Tuesday, February 24, 2009

Key West Collage Exercise--Nonlinear Book Structuring Fun

Island life is great. I'm at the Coffee Plantation in Key West, Florida, relaxing in 80-degree island breezes, enjoying a day off after my three-day workshop at The Studios at Key West. Our workshop group was wonderful--energetic, intelligent, insightful about their very varied book projects. We had writers of all skill levels, professional to beginner, and a variety of books--novels, memoirs, art books, how-to books, and true crime.

Our writing exercises and discussion revolved around book structuring, trying to figure out the outer and inner stories, and surviving through the long committment of bringing a book into the world.

After we covered the basics of book-structuring, I asked them to try a pair of activities to engage both the right and left creative brain: toggle between creating a book storyboard and creating a book collage.

They dove in. Many began with the collage, a relaxing and free-form, right-brain activity. Some went for the more linear storyboard first. After an hour, we all switched to the other task.

I loved walking around the beautiful studio space, visiting the writers as they worked at their tables. By Saturday afternoon, storyboards were forming but the collages were really coming together. Each was as colorful and unique as its creator. I'd cut out hundreds of magazine photos before the workshop, spread them on a large counter, and encouraged the writers to browse the images, letting their intution guide them. I was watching to see how they arranged their images on the large posterboards--what order they would choose.
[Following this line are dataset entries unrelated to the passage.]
Rh 4.043 8.558 6
Rh 6.738 8.558 6
Rh -5.39 10.892 6
Rh -2.695 10.892 6
Rh 0 10.892 6
Rh 2.695 10.892 6
Rh 5.39 10.892 6
Rh 1.348 0.778 8.2
Rh 4.043 0.778 8.2
Rh 6.738 0.778 8.2
Rh 9.433 0.778 8.2
Rh 12.128 0.778 8.2
Rh 0 3.112 8.2
Rh 2.695 3.112 8.2
Rh 5.39 3.112 8.2
Rh 8.085 3.112 8.2
Rh 10.78 3.112 8.2
Rh -1.347 5.446 8.2
Rh 1.348 5.446 8.2
Rh 4.043 5.446 8.2
Rh 6.738 5.446 8.2
Rh 9.433 5.446 8.2
Rh -2.695 7.78 8.2
Rh 0 7.78 8.2
Rh 2.695 7.78 8.2
Rh 5.39 7.78 8.2
Rh 8.085 7.78 8.2
Rh -4.043 10.114 8.2
Rh -1.347 10.114 8.2
Rh 1.348 10.114 8.2
Rh 4.043 10.114 8.2
Rh 6.738 10.114 8.2
Rh 9.423 2.329 10.348
Rh 5.384 0.009 10.39
Rh -1.352 2.348 10.355
Rh 1.351 2.345 10.371
Rh 4.066 2.329 10.362
Rh 6.735 2.336 10.367
Rh -2.684 4.663 10.382
Rh -0.001 4.67 10.375
Rh 2.693 4.661 10.372
Rh 5.407 4.672 10.4
Rh 8.075 4.673 10.366
Rh -4.044 7.014 10.373
Rh -1.343 7.01 10.39
Rh 1.338 6.995 10.36
Rh 4.044 7.003 10.375
Rh 6.723 7.011 10.365
Rh -2.694 9.337 10.37
Rh -0.021 9.327 10.383
Rh 2.704 9.324 10.381
Rh 5.382 9.349 10.411
Rh 8.078 9.326 10.367
Rh -4.037 11.664 10.356
Rh 1.343 11.666 10.368
Rh 4.053 11.661 10.362
Rh 6.735 11.664 10.377
Rh 2.705 1.549 12.496
Rh 0.017 1.553 12.479
Rh 10.751 1.564 12.476
Rh 4.026 3.876 12.492
Rh 9.439 3.894 12.499
Rh -2.721 6.209 12.495
Rh 2.682 6.219 12.488
Rh 8.088 6.213 12.5
Rh 1.331 8.555 12.512
Rh -5.405 10.906 12.496
Rh 0.018 10.869 12.5
Rh 2.696 10.881 12.519
Rh 8.094 1.523 12.573
Rh -0.009 6.222 12.621
Rh -4.072 8.559 12.615
Rh 6.713 8.565 12.57
Rh -2.689 10.908 12.586
Rh 5.385 1.556 12.735
Rh -1.376 3.882 12.74
Rh 1.36 3.885 12.688
Rh 6.752 3.883 12.695
Rh 5.384 6.205 12.668
Rh 4.001 8.563 12.717
Rh 5.403 10.953 12.735
Rh -1.357 8.555 12.771
H -0.346 0.957 14.408
C 7.664 1.685 14.621
C 6.084 6.789 14.648
C 6.233 8.254 14.607
C -3.962 9.65 14.592
C -2.694 10.392 14.628
H 10.397 1.058 14.681
C 6.261 1.226 14.702
C 7.606 3.154 14.67
C -0.682 3.335 14.735
C 0.787 3.37 14.708
C 6.234 3.563 14.744
C 1.176 4.753 14.683
C -0.037 5.603 14.658
C 4.68 6.458 14.692
C -2.242 8.084 14.738
C -3.702 8.239 14.676
C 4.865 8.791 14.698
C 12.482 0.143 14.805
C 5.379 2.358 14.787
C -1.197 4.669 14.774
C 3.917 7.725 14.755
C -1.616 9.376 14.785
H -4.91 10.116 14.859
H 8.442 3.768 15.007
H 6.893 6.148 15.004
H 1.809 7.364 15.011
H 6.011 0.251 15.103
H 1.389 2.555 15.111
H 2.128 5.126 15.061
H 4.278 5.533 15.107
H -3.112 5.674 15.114
H 9.085 7.502 15.096
H 4.624 9.761 15.112
H 8.437 1.14 15.172
H -1.24 2.51 15.176
H 3.521 3.307 15.217
H 5.913 4.472 15.243
H -1.779 7.215 15.186
H 7.03 8.73 15.183
H 0.323 10.301 15.167
H -2.662 11.324 15.197
C 11.125 0.479 15.26
H 3.437 1.552 15.272
H -0.02 6.519 15.258
C 4.076 2.41 15.542
H 10.435 3.969 15.525
C 2.632 7.89 15.519
H 2.376 8.962 15.494
C -2.464 4.907 15.568
H 0.179 8.618 15.605
C -0.37 9.569 15.617
H -6.065 10.89 16.046
C 6.36 11.16 15.958
C 4.193 11.632 16.519
C -2.168 5.242 17.038
H 2.958 6.337 17.038
C 2.747 7.416 16.975
C 5.438 11.037 16.973
H 10.003 -0.001 17.094
C 4.291 2.457 17.062
H -1.611 6.186 17.141
C -0.689 9.948 17.07
H -1.206 10.917 17.138
H 4.816 1.556 17.416
H 4.897 3.33 17.35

Before we ended the session that afternoon, we studied the group's collages. I taught them the squint test: hold the collage away from you, squint, see if any images create obvious pathways. Having taught this exercise for years in workshops, I knew that often a clear path emerges on a very randomly created collage. Pathways can start at the bottom right or left, lead to the opposite corner. Sometimes the path is circular. Often there's a strong angle or series of connecting colors. Sheila Asato (http://www.monkeybridgearts.com/) told me how she uses collage pathways for dreamwork. The collage often reveals good information about the unconscious part of our art. And when quizzed by the workshop group, many writers agreed that the pathways made sense. The beginning and ending images indeed reflected a beginning and ending moment of their books.
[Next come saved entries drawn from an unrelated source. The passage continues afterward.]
Pt 2.786 -1.608 15.993
Pt 5.572 -1.608 15.99
Pt 1.394 0.805 15.952
Pt 4.179 0.805 15.993
Pt 6.968 0.805 15.999
Pt 0.001 3.217 15.993
Pt 2.787 3.217 15.993
Pt 5.577 3.22 15.99
Pt 1.394 5.629 15.99
Pt 4.181 5.632 15.999
Pt 0.001 8.047 15.993
Pt 0.004 0.002 18.249
Pt 2.783 0.002 18.249
Pt 1.394 2.409 18.249
Pt 4.183 -2.413 18.261
Pt 6.969 -2.414 18.257
Pt 5.574 -0.002 18.261
Pt 4.18 2.413 18.257
Pt 6.966 2.415 18.261
Pt 0.002 4.829 18.261
Pt 2.785 4.829 18.261
Pt 5.574 4.825 18.261
Pt 1.394 7.242 18.257
Pt 5.575 -3.218 20.529
Pt 1.394 -0.803 20.525
Pt 4.18 -0.804 20.529
Pt 6.968 -0.805 20.529
Pt 0.001 1.608 20.525
Pt 2.786 1.608 20.525
Pt 5.573 1.61 20.529
Pt 1.394 4.022 20.529
Pt 4.181 4.022 20.529
Pt 6.968 4.023 20.529
Pt 0.001 6.437 20.529
Pt 2.786 6.437 20.529
Pt 6.967 -4.022 22.802
Pt 2.787 -1.61 22.802
Pt 5.573 -1.609 22.806
Pt 1.394 0.805 22.805
Pt 4.181 0.805 22.802
Pt 6.968 0.805 22.806
Pt -0.001 3.218 22.802
Pt 2.788 3.218 22.802
Pt 5.575 3.219 22.806
Pt 1.394 5.631 22.806
Pt 4.181 5.632 22.806
Pt 0 8.045 22.802
Pt 6.967 -2.413 25.08
Pt 0 0 25.075
Pt 2.787 0 25.075
Pt 5.574 0.001 25.081
Pt 8.36 0 25.081
Pt 1.394 2.414 25.075
Pt 4.181 2.414 25.08
Pt 6.969 2.413 25.081
Pt 2.788 4.827 25.081
Pt 5.574 4.828 25.081
Pt 1.394 7.241 25.08
Pt 4.18 7.241 25.081

A guest at one site (Pt131S), relaxed in r2SCAN:
132
Lattice="8.3613 -4.8274 0 0 9.6548 0 0 0 25.1164" pbc="T T T"
Pt 5.574 -3.218 2.24
Pt 8.358 -3.211 2.239
Pt 4.176 -0.811 2.239
Pt 6.954 -0.797 2.23
Pt 2.787 1.609 2.237
Pt 5.577 1.616 2.239
Pt 1.386 4.022 2.239
Pt 4.188 4.022 2.239
Pt 6.981 4.03 2.23
Pt 0 6.437 2.24
Pt 2.787 6.421 2.23
Pt 1.398 8.844 2.239
Pt 5.577 -1.608 4.517
Pt 8.359 -1.608 4.522
Pt 1.392 0.804 4.512
Pt 4.182 0.804 4.512
Pt 6.968 0.802 4.517
Pt 2.787 3.22 4.512
Pt 5.576 3.22 4.522
Pt 8.359 3.22 4.517
Pt 1.396 5.634 4.517
Pt 4.178 5.634 4.517
Pt 6.968 5.629 4.517
Pt 2.787 8.043 4.522
Pt 6.954 -2.414 6.798
Pt 2.787 -0.068 6.796
Pt 5.585 -0.006 6.803
Pt 8.355 0.012 6.798
Pt 1.335 2.448 6.796
Pt 4.239 2.448 6.796
Pt 6.982 2.413 6.798
Pt 2.787 4.839 6.803
Pt 5.581 4.84 6.798
Pt 8.351 4.821 6.803
Pt 1.386 7.229 6.798
Pt 4.188 7.229 6.798
S 2.787 1.609 8.336
Pt 5.574 -3.218 9.065
Pt 8.359 -3.228 9.092
Pt 4.19 -0.801 9.092
Pt 6.978 -0.811 9.07
Pt 5.576 1.599 9.092
Pt 1.401 4.029 9.092
Pt 4.173 4.029 9.092
Pt 6.957 4.017 9.07
Pt 0 6.437 9.065
Pt 2.787 6.449 9.07
Pt 1.384 8.853 9.092
Pt 1.399 0.807 11.348
Pt 4.176 0.807 11.348
Pt 2.787 3.213 11.348
Pt 2.787 -1.58 11.367
Pt 5.579 -1.608 11.367
Pt 6.969 0.8 11.367
Pt 0.025 3.204 11.367
Pt 5.549 3.204 11.367
Pt 8.356 3.22 11.367
Pt 1.397 5.635 11.367
Pt 4.177 5.635 11.367
Pt 6.967 5.627 11.367
Pt 5.574 -3.218 13.694
Pt 8.358 -3.211 13.699
Pt 4.176 -0.811 13.699
Pt 6.958 -0.799 13.689
Pt 2.787 1.609 13.663
Pt 5.577 1.616 13.699
Pt 1.386 4.022 13.699
Pt 4.188 4.022 13.699
Pt 6.978 4.029 13.689
Pt 0 6.437 13.694
Pt 2.787 6.425 13.689
Pt 1.398 8.844 13.699
Pt 6.972 -4.02 15.991
Pt 5.57 -1.607 15.991
Pt 8.355 -1.606 15.994
Pt 1.399 0.807 15.984
Pt 4.176 0.807 15.984
Pt 6.964 0.808 15.991
Pt 2.787 3.212 15.984
Pt 5.58 3.222 15.994
Pt 1.393 5.627 15.991
Pt 4.181 5.627 15.991
Pt 0.005 8.048 15.991
Pt 2.787 8.038 15.994
Pt 6.967 -2.412 18.256
Pt 0.001 0.001 18.256
Pt 2.787 0.001 18.254
Pt 5.573 0.001 18.256
Pt 8.36 0 18.256
Pt 1.394 2.413 18.254
Pt 4.18 2.413 18.254
Pt 6.969 2.415 18.256
Pt 2.787 4.826 18.256
Pt 5.576 4.828 18.256
Pt 1.394 7.24 18.256
Pt 4.18 7.24 18.256
Pt 5.574 -3.218 20.526
Pt 1.394 -0.805 20.526
Pt 4.181 -0.805 20.526
Pt 6.968 -0.805 20.528
Pt 0 1.609 20.526
Pt 2.787 1.609 20.528
Pt 5.574 1.609 20.526
Pt 1.393 4.023 20.526
Pt 4.181 4.023 20.526
Pt 6.968 4.023 20.528
Pt 0 6.437 20.526
Pt 2.787 6.437 20.528
Pt 6.967 -4.022 22.803
Pt 2.787 -1.61 22.803
Pt 5.574 -1.61 22.803
Pt 1.394 0.805 22.8
Pt 4.18 0.805 22.8
Pt 6.968 0.805 22.803
Pt 0 3.218 22.803
Pt 2.787 3.218 22.8
Pt 5.575 3.218 22.803
Pt 1.393 5.632 22.803
Pt 4.181 5.632 22.803
Pt 0 8.045 22.803
Pt 6.966 -2.411 25.079
Pt 0.008 0.005 25.073
Pt 2.787 -0.001 25.078
Pt 5.566 0.005 25.073
Pt 8.358 0.001 25.079
Pt 1.393 2.414 25.078
Pt 4.181 2.414 25.078
Pt 6.97 2.416 25.079
Pt 2.787 4.818 25.073
Pt 5.577 4.828 25.079
Pt 1.395 7.238 25.079
Pt 4.18 7.238 25.079

A guest at one site (Pt131S), relaxed in r2SCAN:
132
Lattice="8.3613 -4.8274 0 0 9.6548 0 0 0 25.1164" pbc="T T T"
Pt 5.564 -3.213 2.216
Pt 1.39 -0.803 2.249
Pt 4.179 -0.803 2.228
Pt 6.968 -0.807 2.228
Pt 0 1.605 2.249
Pt 2.797 1.615 2.216
Pt 5.576 1.61 2.228
Pt 1.394 4.021 2.228
Pt 4.182 4.024 2.228
Pt 6.971 4.025 2.249
Pt 0 6.425 2.216
Pt 2.785 6.437 2.228
Pt 6.99 -4.036 4.534
Pt 2.778 -1.604 4.505
Pt 5.583 -1.617 4.499
Pt 1.371 0.792 4.534
Pt 4.17 0.801 4.499
Pt 6.97 0.816 4.499
Pt 0 3.208 4.505
Pt 2.779 3.21 4.499
Pt 5.583 3.223 4.505
Pt 1.391 5.643 4.499
Pt 4.192 5.629 4.499
Pt 0 8.071 4.534
Pt 4.177 -2.412 6.765
Pt 6.964 -2.42 6.758
Pt 2.783 0.006 6.758
Pt 5.574 0 6.762
Pt 1.397 2.408 6.758
Pt 4.184 2.416 6.765
Pt 6.975 2.414 6.758
Pt 0 4.823 6.765
Pt 2.787 4.827 6.762
Pt 5.578 4.833 6.758
Pt 1.387 7.241 6.758
S 0 0 7.572
Pt 5.567 -3.214 9.042
Pt 4.204 -0.809 9.039
Pt 6.96 -0.782 9.039
Pt 2.794 1.613 9.042
Pt 5.558 1.591 9.039
Pt 1.401 4.046 9.039
Pt 4.157 4.018 9.039
Pt 0 6.428 9.042
Pt 2.803 6.418 9.039
Pt 1.468 -0.848 9.07
Pt 0 1.696 9.07
Pt 6.893 3.98 9.07
Pt 6.97 -4.024 11.365
Pt 2.809 -1.622 11.352
Pt 5.586 -1.612 11.352
Pt 1.391 0.803 11.365
Pt 4.172 0.796 11.352
Pt 6.965 0.816 11.352
Pt 0 3.243 11.352
Pt 2.775 3.215 11.352
Pt 5.552 3.206 11.352
Pt 1.397 5.644 11.352
Pt 4.189 5.623 11.352
Pt 0 8.048 11.365
Pt 5.571 -3.217 13.686
Pt 1.396 -0.806 13.685
Pt 4.183 -0.802 13.688
Pt 6.964 -0.804 13.688
Pt 0 1.612 13.685
Pt 2.79 1.611 13.686
Pt 5.575 1.606 13.688
Pt 1.397 4.024 13.688
Pt 4.178 4.026 13.688
Pt 6.966 4.022 13.685
Pt 0 6.433 13.686
Pt 2.786 6.433 13.688
Pt 6.967 -4.022 15.982
Pt 2.785 -1.608 15.984
Pt 5.572 -1.61 15.986
Pt 1.394 0.805 15.982
Pt 4.181 0.807 15.986
Pt 6.969 0.803 15.986
Pt 0 3.216 15.984
Pt 2.789 3.218 15.986
Pt 5.576 3.219 15.984
Pt 1.392 5.63 15.986
Pt 4.18 5.634 15.986
Pt 0 8.045 15.982
Pt 4.18 -2.413 18.25
Pt 6.968 -2.415 18.25
Pt 2.786 0 18.25
Pt 5.574 0 18.248
Pt 1.393 2.412 18.25
Pt 4.181 2.414 18.25
Pt 6.969 2.415 18.25
Pt 0 4.827 18.25
Pt 2.787 4.827 18.248
Pt 5.576 4.827 18.25
Pt 1.393 7.242 18.25
Pt 0 0 18.251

Do you know how to make a collage? This week's exercise is to try one. Collages are powerful tools to get at clues about where your book should start and end. Even if you know this "secret" about how your right-brain creates pathways in this exercise, play with a collage for your book-in-progress or your writing in general.

You'll need a posterboard, a few magazines, scissors, and a glue stick. Spend 30 minutes leafing through the magazines, cutting out any photos that grab you. Don't analyze why--no need. Just collect. Then spread them out and begin pasting on your posterboard. This takes 30-45 minutes, usually.

Let yourself be nonlinear. Swim like the island sea turtles through clear blue-green water and let random images approach you, like the bright yellow fish in the photo above. Let your intuition create the collage.
When your collage feels complete, take a break. Then come back to it, try the squint test, and see if you notice any pathways. What do the images at the start and end tell you about your book's opening, your book's conclusion?